Education under Occupation

For children around the world the beginning of a new school year marks a new level of learning in a child’s education. For Palestinian children in the Old City al-Khalil/Hebron beginning a new school year means that education is accompanied by disruption, intimidation, humiliation, and trauma.
Children with backpacks walking with their friends and offering friendly smiles and exchanging morning greetings with CPTers, could be a mirror of normal children going to school anywhere else. Yet beyond the façade of normality is a stark reality of education under occupation. There is nothing normal about going to school in this al-Khalil neighborhood, despite the occupation’s way of normalizing the oppression of children.
The first weeks of this school year have been a daily ordeal for children who must pass through a checkpoint at the mercy of soldiers and security systems to get to their schools. Locked turnstile gates cause frequent delays for children on the way to school. Even more traumatic for children is navigating sound bombs and tear gas thrown by groups of soldiers who are on the streets between checkpoints and schools.
On a recent school morning two boys, 10 and 12 years old, were violently arrested when soldiers caught them throwing stones against the fortified checkpoint. They were thrown to the ground and carried away and held for over an hour at the checkpoint, then taken to the nearby occupation police station.
Another morning, 19 tear gas canisters and 5 sound bombs were launched towards children and schools.
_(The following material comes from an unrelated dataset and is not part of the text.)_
DFT results

With ωB97M-V/SMD//B3LYP-D4 with no outer waters, we obtain for the aqueous conversion of [Hf(C2H4NO2)(OH)3(H2O)2] (distorted pentagonal bipyramidal, singlet, ligand bound by 1 O on N and 1 carbonyl O, protonated at amide N) to [Hf(C2H4NO2)(OH)3(H2O)] (octahedral, singlet, ligand bound by 1 O on N and 1 carbonyl O, protonated at amide N) (balanced by liquid water; ligand, in any protonation state: acetohydroxamate) (remark: not checked against measurements) a standard Gibbs energy change at 25 °C of -20.2 kJ/mol. With r2SCAN, we obtain for a Ga atom (bonded to 5 O; 3.28 Å from the defect) at an O vacancy (charge +2; the missing O was bonded to 1 In and 2 Ga; nearest metals Ga at 2.6 Å, In at 2.7 Å, Ga at 2.8 Å, Zn at 3.3 Å and Ga at 3.3 Å) in a-In–Ga–Zn–O with cation ratio In:Ga:Zn = 2:1:2 (remark: such values missed their lab check; a learned potential made the glass) a quadrupole coupling C_Q of ⁷¹Ga of 14.7 MHz and a field-gradient asymmetry η of 0.47. With rev-vdW-DF2//r2SCAN+rVV10, we obtain for the etch step *PtF3 + *F → PtF4(g) (the Pt is an adatom, and takes F from the terrace) on Pt(111) with its terrace covered by 0.9 F per nm² (1.07 nm² surface cell) (remark: not checked against measurements; its electronic state is in doubt) an activation barrier of 0.62 eV and a reverse barrier (from the adsorbed products) of 0.68 eV. Calculations on the reaction [C4H7O]* + Ru(EtCp)2 → EtCp* + [C4H7O]Ru(EtCp)* (Ru(EtCp)2 = bis(ethylcyclopentadienyl)ruthenium) at a full inhibitor layer of butanal (bound by butanal → C4H7O* + ½ H2; 5.9 per nm²), less one molecule per cell, on bare Mo(110) (1.54 nm² cell) with rev-vdW-DF2//r2SCAN+rVV10 (remark: not checked against measurements; from a constrained structure, not a true saddle) yield a transition-state energy (relative to the separated reactants) of 5.81 eV and an activation barrier (from the adsorbed state) of 6.42 eV. With PBEsol, we obtain for the ($\bar{5}$ $\bar{3}$ 4)/($\bar{3}$ 2 1) asymmetric boundary (misorientation angle 31°) in CuAl$_{2}$ (θ) (remark: not checked against measurements) a grain boundary energy of 0.51 J/m². Calculations on the gas-phase dissociation Rh(allyl)(CO)3 → Rh(allyl)(CO)2 + CO with B2GP-PLYP-D3(BJ)//ωB97X-D3(BJ) (remark: not checked against measurements) yield a bond dissociation energy at 0 K of 0.60 eV. With RPBE//r2SCAN+rVV10, we obtain for the reaction SiMe3(OMe) → SiMe3* + OMe* (SiMe3(OMe) = methoxytrimethylsilane) on bare ruthenium(0001) (1.01 nm² supercell) (remark: not checked against measurements) a reaction energy (from the separated reactants to the adsorbed products, with the surface annealed) of 0.77 eV. Calculations on v$_{\mathrm{Si}}$ in low quartz (silica) (charge -3, spin 1/2, about C1 symmetry, nucleus: Si with 4 O at 1.61 to 1.64 Å, 1.61 Å from the atom with the most spin) with r2SCAN on HSE06 geometries (remark: HSE06, which gave the structure, may spread the hole too far) yield a net spin on the atom (in its Voronoi cell) of 0.001 electrons. With one-shot HSE06 on r2SCAN+rVV10 orbitals and geometries, we obtain for a freestanding (110)-oriented HfO$_{2}$ thin film 8 cation layers thick, cut from the ferroelectric orthorhombic Pca2_1 phase (c as the polar axis, 1 O removed from each side per 36 Å² cell, 2 F added for every O removed) (remark: not checked against measurements) a surface energy (mean of both faces, relative to the crystal and free HF and H2O at 0 K) of 0.30 J/m², an energy relative to the bulk monoclinic (P21/c) phase and free HF and H2O at 0 K of 158.8 meV per cation, an energy of the crystal that it was cut from relative to the bulk monoclinic (P21/c) phase of 71.9 meV per cation, an energy change from the bare film (per O replaced by 2 F, taking up HF and giving off H2O, negative if favorable) of -3.112 eV and a change in ionisation energy from the bare film (from the bulk band edge, mean of both faces) of 2.16 eV. With rev-vdW-DF2, we obtain for SiMe3F adsorbed on bare W(110) (coverage 0.88 per nm², intact) (remark: the same calculation in r2SCAN+rVV10 missed its lab check) an adsorption energy (negative if bound) of -0.54 eV. With HSE06 on r2SCAN+rVV10 geometries, we obtain for a free-standing ($\bar{1}$11) slab of monoclinic (P21/c) Hf$_{0.5}$Zr$_{0.5}$O$_{2}$ with 2 cation layers (Hf planes alternating with Zr planes, no capping or adsorbates) (remark: not checked against measurements; the k-mesh can miss a band edge) an electron affinity (from the bulk band edge, face with the higher vacuum level) of 2.40 eV and an electron affinity (from the bulk band edge, face with the lower vacuum level) of 2.34 eV. Calculations on the etch step (*Si)(*SiF)SiF2 + HF(g) → (*Si)SiF3 + *SiHF (HF breaking the Si-Si chain bond; once the site has reacted with 1 F2) on F-terminated Si(110) (one F per surface Si atom) (1.25 nm² surface cell) with transition-state theory on HSE06-D3(BJ)//r2SCAN+rVV10 with a CCSD(T) cluster correction (remark: r2SCAN+rVV10 missed its lab check on barriers) yield a log10 of the rate of crossing the barrier in s⁻¹ (from the gas at 1 Torr, per free site, 25 °C) of -24.2, a log10 of the rate of crossing the barrier in s⁻¹ (from the gas at 1 Torr, per free site, 250 °C) of -12.7, a log10 of the rate of crossing the barrier in s⁻¹ (from the gas at 1 Torr, per free site, 600 °C) of -6.5, a log10 of the rate constant of crossing the barrier in s⁻¹ (from the adsorbed state, 25 °C) of -17.9 and a log10 of the rate constant of crossing the barrier in s⁻¹ (from the adsorbed state, 250 °C) of -5.2. With DD-r2SCAN, we obtain for H$_{\mathrm{i}}$–P$_{\mathrm{C}}$ in 4H-silicon carbide (energetically preferred configuration in each charge state) (remark: not checked against measurements) a lowest principal value of the elastic dipole (positive if it expands the crystal) (charge 0) of 19.8 eV, a middle principal value of the elastic dipole (positive if it expands the crystal) (charge 0) of 20.2 eV and a highest principal value of the elastic dipole (positive if it expands the crystal) (charge 0) of 22.6 eV. Calculations on an isolated Al⁰–Ta⁰ atom pair (lowest state found, referenced to the free atoms) with scalar-relativistic LDA (remark: not checked against measurements) yield an interaction energy (0.25 Å apart) of 8956.4 eV, an interaction energy (0.3 Å apart) of 5675.9 eV, an interaction energy (0.35 Å apart) of 3780.9 eV, an interaction energy (0.4 Å apart) of 2625.3 eV, an interaction energy (0.45 Å apart) of 1873.8 eV and an interaction energy (0.5 Å apart) of 1356.8 eV. With r2SCAN+rVV10, we obtain for an O atom (bonded to Si and Ti of the surface) of adsorbed atomic O on TiSi$_{2}$(001) (Strukturbericht C54, clean surface) (at a coverage of 0.64/nm²) (remark: the thin slab distorts; the surface is metastable, as it has a lower form) a bond length O-Si (to the surface) of 1.67 Å, a bond length O-Ti (to the surface) of 1.88 Å and a height above the adsorbate-free surface's top heavy atom of 1.1 Å. Calculations on the gas-phase dissociative ionization e⁻ + HfCp2(OMe)2 → HfCp(OMe)2⁺ + Cp + 2 e⁻ with ωB97M-V//ωB97X-D3(BJ) (remark: not checked against measurements) yield a thermochemical threshold energy at 0 K of 9.32 eV. With HSE06, we obtain for Y on C's site in C (Fd-3m) (with the pure elements as reservoirs) (remark: not converged with the cell's size; a hybrid suits this metal reservoir poorly; not checked against measurements) a formation energy with Fermi level in mid gap of 16.34 eV, a most stable charge with Fermi level in mid gap of -1 e, a formation energy with Fermi level at valence band top (charge +2) of 15.53 eV, a formation energy with Fermi level at valence band top (charge +1) of 15.62 eV, a formation energy with Fermi level at valence band top (charge 0) of 16.63 eV and a formation energy with Fermi level at valence band top (charge -1) of 18.99 eV. With r2SCAN, we obtain for v$_{\mathrm{Cu}}$–Co$_{\mathrm{Cu}}$ in fcc copper (in the lowest-energy configuration along its migration path) (remark: a rival form or path lies close; the same calculation in PBEsol missed its lab check) an isotropic principal value of the elastic dipole (positive if it expands the crystal) of -3.4 eV. With PBE0-D3(BJ)/SMD//B3LYP-D4, we obtain for the acid attack by aqueous H$_{3}$O⁺ that hydrolyzes the Si-N bond of the Si oxynitride model cluster Si(NHSiH$_{3}$)(OSiH$_{3}$)(OH)-NHSiH$_{3}$ (3 additional explicit H₂O, etchant at 1 mol L⁻¹, associative reaction path) (remark: this method missed its lab check) a Gibbs energy of the reactant complex relative to the separated reactants (25 °C) of 20.7 kJ/mol, a Gibbs energy of the first transition state relative to the separated reactants (Si-O forms, 25 °C) of 53.4 kJ/mol, a Gibbs energy of the first intermediate relative to the separated reactants (adduct, 25 °C) of 36.0 kJ/mol, a Gibbs energy of the second intermediate relative to the separated reactants (adduct, 25 °C) of 47.0 kJ/mol, a Gibbs energy of the third intermediate relative to the separated reactants (adduct, 25 °C) of 4.8 kJ/mol and a Gibbs energy of the fourth transition state relative to the separated reactants (Si-N breaks, 25 °C) of 25.1 kJ/mol. With PBE0-D3(BJ)/SMD//B3LYP-D4, we obtain for the aqueous cleavage of the P-O bond of [PH(O)2-OCH2CH3]⁻ by acid hydrolysis with H3O⁺ (3 further explicit waters, etchant at 1 mol/L, direct path with no adduct) (remark: this method missed its lab check) a Gibbs energy of the reactant complex relative to the separated reactants (25 °C) of -7.9 kJ/mol, a Gibbs energy of the transition state relative to the separated reactants (P-O forms, P-O breaks and 2 H transfers, 25 °C) of 105.2 kJ/mol and a Gibbs energy of the product complex relative to the separated reactants (25 °C) of -20.0 kJ/mol. Calculations on Ru migration by the vacancy mechanism in MoP (P-6m2) (on P's site, paired with a vacancy of P, rich limits set by the pure elements or spontaneous vacancies, ignoring other compounds) with RPBE on r2SCAN geometries (remark: the same calculation in r2SCAN missed its lab check; an upper bound; a lower path may be missing; diffusion in real samples may be far faster) yield an activation energy of diffusion with equilibrium vacancies (Mo-rich) of 2.51 eV and an activation energy of diffusion with equilibrium vacancies (P-rich) of 3.77 eV. With HSE06, we obtain for Si$_{\mathrm{N}}$ in β-silicon nitride (P6$_{3}$/m) (charge 0, spin 1/2, on the N site with 3 Si at a mean 1.73 Å, about C3h symmetry, nucleus: N with 3 Si at 1.76 Å, 2.83 Å from the atom with the most spin, mean of 2 alike) (remark: this charge is never the stable one) an isotropic ¹⁴N hyperfine coupling a of 22.1 MHz, an axial ¹⁴N hyperfine coupling b (A∥ = a + 2b) of 4.54 MHz, a quadrupole coupling eQVzz/h of ¹⁴N of -2.22 MHz, a field-gradient asymmetry η of 0.00, a net spin on the atom (in its Voronoi cell) of 0.097 electrons and a net s spin on the atom (in its PAW sphere) of 0.008 electrons. With rev-vdW-DF2, we obtain for the reaction Al(C2H5)* → Al* + C2H5* on Al-terminated RuAl(100) (remark: this method missed its lab check) an activation barrier from the adsorbed reactant of 0.14 eV. With HISS, we obtain for F on O's site in amorphous In-Ga-Zn oxide (In:Ga:Zn = 1:3:6) (at an O site originally bonded to Zn at 1.97 Å, Zn at 1.97 Å, Zn at 1.98 Å, Zn at 2.07 Å, Fermi level at the conduction band minimum, against ½F2 and ½O2) (remark: a learned potential made the glass; not checked against measurements; one site in one model; the ion has left its site, so it's more like an interstitial near a neutral vacancy) a formation energy (charge -1) of 0.03 eV. Calculations on a free-standing (110) slab, 2.99 nm thick, of cobalt aluminide (Pm$\bar{3}$m) ([1$\bar{1}$0] transport, 15 ML slab, 300 K) with PBEsol (remark: not checked against measurements) yield a ballistic conductance per width of 14.3 G₀/nm, a ballistic conductance per cross-sectional area of 0.371 ×10¹⁵ S/m², a ratio to the bulk's ballistic conductance per area of 0.851 and a ratio to the bulk's conductivity (at the same constant relaxation time) of 0.706. Calculations on P42/nmc-phase Hf$_{0.5}$Zr$_{0.5}$O$_{2}$ (tetragonal) (0% biaxial strain relative to the polar phase's (001) plane, lowest-energy orientation for this phase, one Hf$_{16}$Zr$_{16}$O$_{64}$ SQS cell) with r2SCAN (remark: not checked against measurements) yield a shortest edge of the pseudocubic cell of 5.051 Å, a middle edge of the pseudocubic cell of 5.075 Å and a longest edge of the pseudocubic cell of 5.267 Å. Calculations on the gas-phase reaction Si(CH3)3(NHSi(CH3)3) + Si(OH)(NH2)3 → Si(CH3)3(OSi(NH2)3) + Si(CH3)3(NH2) (second reactant: a molecular model of a silanol on nitride; surface modeled: silicon nitride) with transition-state theory with Eckart tunneling on ωB97M-V//ωB97X-D3(BJ) (remark: not checked against measurements) yield a log10 of the reaction probability per collision (100 °C, high-pressure limit) of -20.1, a log10 of the reaction probability per collision (200 °C, high-pressure limit) of -17.6, a log10 of the reaction probability per collision (300 °C, high-pressure limit) of -16.0 and a log10 of the reaction probability per collision (400 °C, high-pressure limit) of -14.8. Calculations on Mg$_{2}$Ir$_{5}$B$_{2}$As (P4/mbm) (r2SCAN-relaxed structure) with HSE06 yield a product ρλ of resistivity and mean free path (constant mean free path, along a) of 33.2 ×10⁻¹⁶ Ω m², a product ρλ of resistivity and mean free path (constant mean free path, along c) of 9.07 ×10⁻¹⁶ Ω m² and a product ρλ of resistivity and mean free path (constant mean free path, from the conductivity's mean over directions) of 17.6 ×10⁻¹⁶ Ω m². Calculations on Heusler LiIrGa$_{2}$ with r2SCAN (remark: not checked against measurements) yield a share of the Fermi surface area (open sheets) of 84 %, a share of the Fermi surface area (closed hole pockets) of 14 % and a share of the Fermi surface area (closed electron pockets) of 2 %. Calculations on an O atom (bonded to 1 In and 3 Zn; 3.60 Å from the defect) at an O vacancy holding one H (charge -1; as H on metal; the missing O was bonded to 1 In and 3 Zn; nearest metals Zn at 1.8 Å, Zn at 2.2 Å, In at 2.3 Å, Zn at 2.5 Å and Zn at 3.1 Å) in amorphous In-Zn-O with In:Zn = 1:5 with LAK on r2SCAN geometries (remark: such values missed their lab check; a learned potential made the glass; it may ionize in a larger cell; metals trap two of the electrons, and in HSE06 such forms are almost never as stable as charge +1) yield a quadrupole coupling C_Q of ¹⁷O of -2.54 MHz. With r2SCAN, we obtain for an O atom (bonded to 1 In and 3 Ga; 2.96 Å from the defect) at interstitial H (charge -1; as a hydroxyl; nearest metals Ga at 2.5 Å, In at 2.5 Å, Ga at 2.5 Å, Ga at 2.8 Å and In at 2.9 Å) in amorphous In-Ga-O with In:Ga = 1:5 (remark: not checked against measurements; a learned potential made the glass; metals trap two of the electrons, and in HSE06 such forms are almost never as stable as charge +1; without the cell's charged background, about 0.2 eV higher per unit of positive charge; with the core hole its sign may differ) an initial-state O 1s binding-energy shift (relative to its element's mean in the defect-free film) of -0.48 eV and an initial-state O 1s binding-energy shift (relative to the same atom without the defect) of -0.12 eV. With ωB97M-V//ωB97X-D3(BJ), we obtain for gaseous SiF2(NHtBu) (name: (tert-butylamido)difluorosilicon) a Si 3p share of the extra electron's orbital in the relaxed anion of 40 %, a Si 3s share of the extra electron's orbital in the relaxed anion of 34 %, a F 2p share of the extra electron's orbital in the relaxed anion of 11 %, a N 2p share of the extra electron's orbital in the relaxed anion of 6 % and a root-mean-square radius of the extra electron's orbital in the relaxed anion of 1.8 Å.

Computed values

Calculations on cubic Fe4ZrSc [No. 216] with r²SCAN yield a mean E_vac for a set of vacancies of 3.20 eV.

A yellow school bus brought kindergarten children to their school and let them off. The children had just entered the school when a cloud of tear gas enveloped the school bus. The driver quickly backed up the street to get out of the tear gas.
At a nearby school, a soldier hit a teacher with his gun, injuring the teacher’s arm. The soldiers were trying to force their way into the schoolyard but were blocked by teachers. Later, after lobbing more sound bombs and tear gas along the street in front of the school, the soldiers detained the principal and took him to the checkpoint up the hill. They detained him there for a half hour before releasing him. Another morning at the same checkpoint, a soldier kicked and hit a small boy who had just come through the checkpoint.
One morning settler colonizers roamed around near the girl’s school and a checkpoint, intimidating the children on their walk to school. A group of settler adults and children intentionally walked past kindergarten children leaving school and walked through a Palestinian neighborhood rather than taking the usual street up the hill.
What do children learn when their education is regularly disrupted? What are the daily and long-term effects of trauma for children subjected to terrifying sound bombs and tear gas on the way to or home from school? What are the effects on children who see their teachers accosted by soldiers threatening to enter schools and intimidate students?
This is everyday life for Palestinian children seeking an education under occupation.